Ashitey Trebi-Ollennu: Celebrating Black Excellence In Engineering

by Duke Magazine

Ashitey Trebi-Ollennu is a Ghanaian robotics engineer at NASA, where he has served as the chief engineer and technical group leader for the Jet Propulsion Laboratory (JPL), which he joined in 1999. He was also the lead engineer on the InSight Mission, the first deep interior mission on Mars, launched on May 5th, 2018.

Born in Accra, Ghana, Trebi-Ollennu went on to receive his bachelor’s degree in Avionic Engineering in 1991 from Queen Mary University of London. With his lingering childhood fascination with planes, he furthered his academic pursuit to the School of Engineering and Applied Sciences, Royal Military College of Science, Cranfield University in 1996, where he received a Ph.D. in Control Systems Engineering. Highly intrigued by the science behind replacing human pilots with robots, his enthusiasm coupled with inspiration aided the 2018 InSight mission in which the robotic arm his team built would go where no human has ever gone before, exploring the frozen water of Mars and deducing how planets form. 

However, his past projects on Mars include the Phoenix Mars Exploration Rover in 2003, which resulted in the discovery of water on Mars. In 2007, he worked on the Mars Lander, earning the NASA Exceptional Engineering Achievement Medal in 2008 for his contributions, the 2011 Mars Science Laboratory, and the InSight Mars Lander project in 2016.

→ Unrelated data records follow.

Cu3AsCl3 (Pm)
functional: GAM
density of states within about 0.2 eV of the Fermi level: 0.152 states/eV per atom

Cu2WSe5 (C2/m)
functional: PBEsol
density of states within about 0.4 eV of the Fermi level: 0.460 states/eV per atom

Simulation summary

Y$_2$VTe$_5$ in P-1, #2; r2SCAN+rVV10; formation enthalpy: -1.14 eV/atom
Calculated properties

BaSrAu₃Al₄As (P4̄m2, No. 115), 2 + 2 superlattice / r2SCAN / energy of formation -0.7 eV/atom
Sr3Ca3SeTeS4 (P1), 1 + 1 superlattice / PET-OMat-S (machine-learned potential) / energy of formation -2.0 eV/atom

Crystal	Space group	Method	Formation energy [eV/atom]	experiment
orthorhombic Na4AgCl5	#71	r²SCAN	-1.8	-
tetragonal Pd5Cu2In	#139	r²SCAN	-0.3	-
trigonal MgZn2Sb2	#164	r²SCAN	-0.2	-
triclinic CuMg2(PO4)2	#2	r²SCAN	-2.5	-
K2BrCl	R-3m	r2SCAN+rVV10	-2.1	-
trigonal Ca3Au2Sb	#164	r²SCAN	-0.9	-
orthorhombic SrCaTi2O6	#63	r²SCAN	-3.4	-
γ-NH4I	-	r2SCAN+rVV10	-0.5	NH4I (Fm-3m): formation enthalpy = -48.43 kcal/mol (298 K)
monoclinic GdCd4O(BO3)3	#8	r²SCAN	-2.2	-
monoclinic RbTl2UCl8	#10	r2SCAN+rVV10	-1.8	-
orthorhombic Sc2Mg3Ag	#25	r²SCAN	0.0	-
C6H3KN2O4	Cc	r2SCAN+rVV10	-0.7	-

formula, case, method, remark, quadrupole coupling C_Q of ¹⁷O [MHz]
a-InGaZnO₄ at a low density of 5.24 g/cm³, "O atom (bonded to 2 In and 2 Zn at 1.99 to 2.26 Å), defect-free, quenched sample 1", HSE06 on r2SCAN geometries, such values missed their lab check; a learned potential made the glass, -1.68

Trebi-Ollennu is a highly reputed scholar, being a fellow at the Institute of Engineering and Technology, the Royal Aeronautical Society, and the Ghana Academy of Arts and Sciences. His research at these institutes and at NASA focuses on planetary rovers and their operations, mechatronics, reconfigurable robots, and man-machine interactions.

In giving back to his motherland, Trebi-Ollennu founded a non-profit organization, the Ghana Robotics Academy Foundation with the vision of inspiring young Ghanaians in STEM. The organization works to motivate the next generation by facilitating robotics and science clubs in public and private schools, organizing yearly workshops and competitions, and advocating for robotics programs to be a regular part of the school curricula. 

Having authored over ninety-five publications, Trebi-Ollennu is indeed a highly accomplished engineer who has changed the field of STEM on an astronomical level, and which has in turn earned him several awards such as the IEEE Region 6 Outstanding Engineer Award in 2007, the 2010 Specialist Silver Award from the Royal Aeronautical Society, and the 21st Century Trailblazer Award in Systems Engineering from the U.S.A. National Society of Black Engineers.

Humans always look to the heavens to gain knowledge and use that knowledge to make life a little better,” Trebi-Ollennu told CNN.